Speaker
Description
Interferometric gravitational-wave detectors have opened a new window into the Universe, creating new opportunities in the branch of astrophysics. While current detectors allow for successful detections, there is a need to increase their sensitivity by trying to enlarge their frequency band to observe additional types of gravitational waves sources. Future cryogenic detectors such as the Einstein Telescope aim for this improvement. Improved operating conditions, such as cryogenic temperature, will help reduce the mirror's Brownian thermal noise, one of the limiting noises in the detector. Meanwhile, low temperature applications are driving technological development towards the study of new materials and coating design for the mirrors of these large interferometers.
Material candidates such as amorphous silicon (aSi) and silicon nitrides (SiN) show low thermal noise but their high optical absorption reduces the power in the interferometer and hence the signal-to-noise ratio.
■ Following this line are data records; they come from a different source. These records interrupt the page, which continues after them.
We ran PBE+D3 on NiAs-type PtSn and found that its formation energy is -0.6 eV/atom. Experimentally, PtSn (P63/mmc) has a formation enthalpy of -117.2 kJ/mol, or -0.6071 eV/atom (298 K, direct calorimetry).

Calculated properties

r2SCAN+D3(BJ)-ATM predicts that the neutral O vacancy (V_O) (next to 1 W) in trigonal WSc2Ba3O9 (P-3m1) (30 atoms per supercell, pure elements as reference) has an E_f of 6.5 eV.

DFT-HSE06 gives the (100) face of tetragonal CoIr3 (I4/mmm) (film thickness 5.6 Å) a magnetic moment per atom of 0.7 μB/atom.

TASK gives Fe substituting for Sn in Sr2SnO4 (P42/ncm) (1 in 4) a calculated ε(lowest unoccupied) − ε(highest occupied) of 0.459 eV.

PET-MAD-S 1.6 (machine-learned potential) gives BaAuBiSe3 (P21/m) a ΔE_f of -1.0 eV per atom.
First-principles data

MACE-MPA-0 (machine-learned potential) run on HfIn2O6Zn (R3) finished: atomic volume = 12.5 Å³/atom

Computed values

monoclinic Pb4Hg2Se4TeS (Cm) | HSE12 | calculated bandgap 0.8 eV
Ba2Hg3Ga (Pmm2) | DFT (PBEsol) | E_f -0.5 eV atom⁻¹
tetragonal MoNiSi2 (P4/nmm) | r²SCAN-L | E_f -0.4 eV atom⁻¹
tetragonal MgPd5Se (P4/mmm), fixed MgPd5Te cell | DFT (r2SCAN) | density of states N(E) averaged over approximately EF ± 0.2 eV 0.326 states/eV per atom
rhombohedral SnTi2Se6 (R-3) | r²SCAN+D3(BJ) | density of states N(E) averaged over approximately EF ± 0.2 eV 0.209 states/eV per atom
W2RhAg (I4/mmm) | MACE-MPA-0 (machine-learned potential) | c44 132.5 GPa | VRH Poisson's ratio 0.381
InGa4AlAs6 (P3m1) | PET-MAD-S 1.6 (machine-learned potential) | volume per atom 24 Å^3/atom
Li3Ru (P63/mmc), on the lattice of Mg3Ru | hybrid DFT (HSE06) | net magnetization 0.4 Bohr magnetons per atom
orthorhombic In4GaP4Sb (Imm2), at 6 GPa | PET-MAD-S 1.6 (machine-learned potential) | lowest zone-centre optic mode frequency (negative when imaginary) 26.56 1/cm
MgBeZn2Te4 (R3m) | TASK | calculated bandgap 3.0 eV
trigonal LaAuZnSb2 (P3m1) | PET-OMat-S (machine-learned potential) | lowest zone-centre optic mode frequency (negative when imaginary) 51.75 1/cm
rhombohedral PdGeF6 (R-3m) | DFT (PBEsol) (remark: without LO-TO splitting) | top zone-centre optical mode 581 1/cm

Simulation summary

formula; space group; theory; result
C7H13N5; P-1; r2SCAN+rVV10; electron effective mass 8.40 m_0
As6Cs3PaU2; C2/m; r2SCAN+rVV10; maximum spin moment within an atomic sphere 1.67 Bohr magnetons
spurrite CCa5O11Si2; -; DFT-r2SCAN; electron effective mass 0.72 m_0
F6GaMnRb; P312; r2SCAN+U; "G-modulus 14.1 GPa; modulus of elasticity in tension 37.4 GPa; lateral contraction ratio ν 0.33; density ρ 3.53 g cm⁻³; inverse volume compressibility 32.4 GPa; universal anisotropy index A^U 1.2"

Computed values

- monoclinic Hg2Te3Zn in #5, (100)-plane biaxial strain: +2%: PBEsol calculated smallest direct gap 0.753 eV
- rhombohedral PtS8Sn3 in #166, (0001)-plane biaxial strain: +0.8%: GW (G0W0@PBEsol) calculated smallest direct gap 1.740 eV
- rhombohedral MoSTe in #160, +3% biaxial strain in (0001), no Poisson relaxation: PBE+rVV10L calculated smallest direct gap 1.157 eV
- SrZnSe2 in P3m1, at 0.5 GPa: LDA calculated smallest direct gap 0.888 eV
- tetragonal GeO4Si in #109, under uniaxial strain of -1% in the [110] direction: HSE06@PBE calculated smallest direct gap 5.042 eV
- B3 titanium carbide: PBE calculated smallest direct gap 0.416 eV
- monoclinic Ge2SSe7Sn2 in #8: r²SCAN+rVV10 calculated smallest direct gap 0.379 eV
- orthorhombic O8Ti3Zr in #71, +2% biaxial strain in (001), no Poisson relaxation: GFN1-xTB (tight binding) calculated smallest direct gap 1.624 eV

First-principles data

Q: What does MACE-MPA-0 (machine-learned potential) give for hexagonal Lu2 Sc2 Si3 (space group P-6m2) (at 4 GPa)?
A: The mean atomic volume is 24.0 Å^3/atom.

Task: estimate the DFT-PBE result for rhombohedral Cd2 O7 Zn5 (space group R3m).
Answer: mean atomic volume 13.6 Å^3/atom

First-principles data

With r2SCAN+U, we obtain for Ba3FeGe5O14 (C2, No. 5) a net magnetization of 0.2 μB per atom.

Calculations on UTe2Br2 (P-1, No. 2) with r2SCAN+rVV10 yield a net magnetization of 0.0 μB per atom.

With r²SCAN, we obtain for Ba3MgRh2O9 (P-3m1, No. 164) a net magnetization of 0.0 μB per atom.

With r2SCAN+U, we obtain for NaNi2NpO6 (R3) a net magnetization of 0.0 μB per atom.

With r²SCAN, we obtain for Ba3Rh2O7 (I4/mmm) a net magnetization of 0.0 μB per atom.

Calculations on Ba2Sr6Ag (Fm-3m) with r²SCAN yield a net magnetization of 0.0 μB per atom.

Calculations on MgV2Co3Sb3 (Cc) with r²SCAN yield a net magnetization of 0.0 μB per atom.

Calculations on In2CrTeO8 (Cmmm) with r²SCAN yield a net magnetization of 0.0 μB per atom.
Computed values

When the etch step (*O)2SiF2 + Cl2(g) → (*O)SiClF2 + *OCl (Cl2 breaking the Si-O back bond) on α-quartz SiO<sub>2</sub>(0001) with a silanol number of 9.7 OH/nm² (all geminal) (in-plane cell area of 1.44 nm²) is calculated with RPBE//r²SCAN+rVV10 (remark: r2SCAN+rVV10 missed its lab check on barriers; a lower path may exist), the E<sub>a</sub> (from the adsorbed state) is 2.96 eV, the ΔE‡ measured from the separated reactants is 3.01 eV and the E<sub>a</sub>,overall (largest value of later-state energy minus earlier-state energy) is 3.01 eV.

We ran rev-vdW-DF2//r²SCAN+rVV10 on the etch step (*Si)2SiCl2 → the surface without it + SiCl2(g) (SiCl2 leaving; once the site has reacted with 1 HCl) on Si(111) with a full layer of Cl, one on each top Si atom (cell area 1.15 nm²) (remark: r2SCAN+rVV10 missed its lab check on barriers; includes the strain of a crowded layer) and found that its energy barrier is 1.66 eV, its reverse activation energy from an intermediate is 0.34 eV and its max_(i<j) (E<sub>j</sub> − E<sub>i</sub>) along the reaction path, including desorption is 1.68 eV.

In Maastricht University, we are testing a crystalline-silicon top-layer design, based on the industrially established silicon-on-insulator (SOI) technique, which will allow the use of low thermal-noise but highly-absorbing materials such as aSi and SiN. In addition, this new design will potentially reduce the defect density in the upper coating layers, where the high laser power may induce damages, and solve a mismatch in tolerable heat-treatment temperatures of the coating and the mirror substrate.